The genus Zesticelus contains small soft-bodied sculpins from the depths of the North Pacific. Zesticelus profundorum was taken in 664 fathoms off Bogoslof Island and Zesticelus bathybius off Japan. In this genus the body is very soft and the skeleton feeble, the result of deep-sea life. Another deep-water genus less degraded is Cottunculus, from which by gradual loss of fins the still more degraded Psychrolutes (paradoxus) and Gilbertidia (sigolutes) are perhaps descended. In sculpins of this type the liparids, or sea-snails, may have had their origin. Among the remaining genera Gymnocanthus (tricuspis, etc.) has no vomerine teeth. Leptocottus (armatus) and Clinocottus (analis) abound on the coast of California, and Pseudoblennius (percoides) is found everywhere along the shores of Japan. Vellitor centropomus of Japan is remarkable among sculpins for its compressed body and long snout. Dialarchus snyderi of the California rock-pools is perhaps the smallest species of sculpin, Blepsias (cirrhosus), Nautichthys (oculofasciatus), and Hemitripterus (americanus), the sea-raven, among the most fantastic. In the last-named genus the spinous dorsal is many-rayed, as in Scorpænidæ, a fact which has led to its separation by Dr. Gill as a distinct family. But the dorsal spines are equally numerous in Jordania, which stands at the opposite extreme of the cottoid series.

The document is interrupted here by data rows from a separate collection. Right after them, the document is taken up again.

Calculated properties

the Ti3O(0001)/Hf3AlN(010) interface was studied in r2SCAN+rVV10, where its interface separation energy equals 4.02 J m⁻², its shortest interatomic distance across the interface equals 2.70 Å and its Φ(Ti3O) − Φ(Hf3AlN) equals 0.498 eV.
Within r2SCAN+rVV10 with HSE06 band edges, Cu(001) on SrO-ended SrTiO3(001) (cubic perovskite structure) is found to have a Φ_Bn of 0.550 eV.
Within r2SCAN+rVV10 with HSE06 band edges, an ilmenite-type CaSnO3(01-12)/cubic ZrO2(111) heterostructure is found to have a valence band step from ZrO2 to CaSnO3 of -0.552 eV and a conduction band step from ZrO2 to CaSnO3 of -0.744 eV.
Within r2SCAN, IrGe on AlAs(001) is found to have an areal energy density of the interface of 1.02 J m⁻².
Within HSE06, orthorhombic Cu2SiS3 [Cmc21] is found to have a calculated minimum direct band gap of 2.63 eV. As measured, Cu2SiS3 (Cc) has a band gap of 2.56 eV (powder).
PbO on SnSb2Te4 was studied in r2SCAN+rVV10, where its E_b equals 12.8 meV/Å² and its interfacial distance equals 3.66 Å.
a TeO3(0001)/MoSe2(0001) heterostructure was studied in r2SCAN+rVV10 with HSE06 band edges, where its valence band step from MoSe2 to TeO3 equals -2.93 eV and its conduction band step from MoSe2 to TeO3 equals -1.19 eV.
a vertical SnS2/ZrNCl heterostructure of monolayers was studied in r2SCAN+rVV10, where its E_b equals 12.3 meV/Å², its interfacial distance equals 3.40 Å and its interface dipole energy equals 0.0313 eV.
P63/mmc Ti(10-10) on Fm-3m YH2(111) was studied in r2SCAN+rVV10, where its interface separation energy equals 2.25 J m⁻², its shortest interatomic distance across the interface equals 1.90 Å and its Φ(Ti) − Φ(YH2) equals 0.966 eV.
the WSi2–Ge(111) interface was studied in r2SCAN, where its areal energy density of the interface equals 1.77 J m⁻².
Within r2SCAN+rVV10 with HSE06 band edges, an AlInP2(100) [zincblende (110)]/AlGa3N4(010) [wurtzite (11-20)] heterostructure is found to have a valence band step from AlGa3N4 to AlInP2 of 1.36 eV and a conduction band step from AlGa3N4 to AlInP2 of -0.183 eV.
a Li2Se(110)/CaTiO3(100) heterostructure was studied in r2SCAN+rVV10 with HSE06 band edges, where its valence band step from CaTiO3 to Li2Se equals 2.03 eV and its conduction band step from CaTiO3 to Li2Se equals 1.78 eV.
the Ag(111)/Ge2Sb2Te5(0001) interface was studied in r2SCAN+rVV10, where its shortest interatomic distance across the interface equals 2.79 Å and its interface dipole potential equals 0.351 eV.
Within r2SCAN+rVV10, the SrZn2P2(0001)/hexagonal MoTe2(0001) interface is found to have an interface separation energy of 0.381 J m⁻², a shortest interatomic distance across the interface of 3.22 Å and an interface dipole potential of 0.290 eV.
Within r2SCAN+rVV10 with HSE06 band edges, WTeSe on WSeTe (remark: this method failed a lab check: barrier for holes) is found to have a valence band step from WTeSe to WSeTe of 0.677 eV.
Within r2SCAN+rVV10, a vertical BiOCl/PtSTe heterostructure of monolayers is found to have an E_b of 12.4 meV/Å², an interfacial distance of 3.59 Å and an interface dipole energy of -0.0227 eV.
the ZnTe(110)/Cu2SnS3(010) interface was studied in r2SCAN+rVV10, where its interface separation energy equals 0.495 J m⁻², its shortest interatomic distance across the interface equals 2.38 Å and its interface dipole potential equals -0.212 eV.
Fm-3m Rb2Te(111) on Fd-3m CoCr2O4(111) was studied in r2SCAN+rVV10 with HSE06 band edges, where its valence band step from CoCr2O4 to Rb2Te equals 0.294 eV and its conduction band step from CoCr2O4 to Rb2Te equals -1.04 eV.
the MnO2(110)/CuGaSe2(101) interface was studied in r2SCAN+rVV10, where its interface separation energy equals 1.28 J m⁻², its shortest interatomic distance across the interface equals 1.92 Å and its interface dipole potential equals 2.14 eV.
Within r2SCAN+rVV10 with HSE06 band edges, a HfGeO4(001)/CaO(100) heterostructure is found to have a valence band step from CaO to HfGeO4 of -3.02 eV and a conduction band step from CaO to HfGeO4 of -2.09 eV.
Within r2SCAN+rVV10, monolayer PdSe2 on a ZrC(100) electrode (remark: the sheet didn't stay whole) is found to have an unrelaxed work of separation W_sep of 1.10 J m⁻², a vertical separation d_z at the interface of 2.62 Å, a contact work function of 4.00 eV and a change in vacuum level upon adsorption of the 2D material of 0.969 eV.
P6/mmm ZrB2(11-20) on Fd-3m Gd2Sn2O7(110) was studied in r2SCAN+rVV10 with HSE06 band edges (remark: this method failed a lab check: a barrier's change between two metals on one substrate; 4f levels left out), where its Φ_Bn equals 1.16 eV and its Φ_Bp equals 3.39 eV.
Within r2SCAN+rVV10, the Zr(0001)/PbF2(111) interface is found to have a shortest interatomic distance across the interface of 2.10 Å and an interface dipole potential of 0.445 eV.
Ir3Ta on amorphous ZrO2 was studied in r2SCAN with HSE06 band edges (remark: a learned potential made the glass; doubtful), where its Φ_Bp equals 3.40 eV.
Within r2SCAN+rVV10 with HSE06 band edges, a TiO2(110) [P42/mnm]/BaSnO3(110) heterostructure, coincidence cell 2 is found to have a valence band step from BaSnO3 to TiO2 of 0.923 eV and a conduction band step from BaSnO3 to TiO2 of 1.71 eV.
P63/mmc Ti2AlC(0001) on P21/c Mg3P2O8(011) was studied in r2SCAN+rVV10 with HSE06 band edges (remark: this method failed a lab check: a barrier's change between two metals on one substrate), where its Φ_Bn equals 2.25 eV and its Φ_Bp equals 5.00 eV.
Within r2SCAN+rVV10, the BiOF(001)/tetragonal HfO2(001) interface is found to have an interface separation energy of 0.940 J m⁻², a shortest interatomic distance across the interface of 2.35 Å and an interface dipole potential of -1.71 eV.
Within r2SCAN+rVV10, the MoSi2(110)/hexagonal MoTe2(0001) interface, coincidence cell 2 (remark: this method failed a lab check: work of separation) is found to have an interface separation energy of 0.801 J m⁻².
Within r2SCAN+rVV10 with HSE06 band edges, Fm-3m Au(111) on Fm-3m ThO2(111) (remark: this method failed a lab check: a barrier's change between two metals on one substrate) is found to have a Φ_Bn of 3.17 eV and a Φ_Bp of 2.86 eV.
cubic BaTaO3 [Pm-3m] was studied in r2SCAN, where its r²SCAN adhesion energy per unit area on copper (001) equals 1.53 J m⁻² and its r2SCAN wetting ratio with Cu(001) equals 0.44.
MgI2 on GeS was studied in r2SCAN+rVV10 with HSE06 band edges (remark: this method failed a lab check: barrier for holes), where its valence band step from MgI2 to GeS equals 1.31 eV.
Within r2SCAN+rVV10, the B13C2(01-12)/cubic ZnS(110) interface is found to have a shortest interatomic distance across the interface of 1.92 Å and an interface dipole potential of -0.0429 eV.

Fig. 395.—Blepsias cirrhosus Pallas. Straits of Fuca.

Fig. 396.—Sea raven, Hemitripterus americanus (Gmelin). Halifax, Nova Scotia.

Fig. 397.—Oligocottus maculosus Girard. Sitka.

In Ascelichthys (rhodorus), a pretty sculpin of the rock-pools of the Oregon region, the ventral fins are wholly lost. Ereunias grallator, a deep-water sculpin from Japan, without ventrals and with free rays below its pectorals, should perhaps represent a distinct family, Ereuniidæ.

The degeneration of the spinous dorsal in Psychrolutes and Gilbertidia of the North Pacific has been already noticed. These genera seem to lead directly from Cottunculus to Liparis.

Fossil Cottidæ are few. Eocottus veronensis, from the Eocene of Monte Bolca, is completely scaled, with the ventral rays I, 5. It is apparently related to Jordania, but is still more primitive. Lepidocottus (aries and numerous other species, mostly from the Miocene) is covered with scales, but apparently has less than five soft rays in the ventrals. Remains of Oncocottus, Icelus, and Cottus are found in Arctic Pleistocene rocks. The family as a whole is evidently of recent date.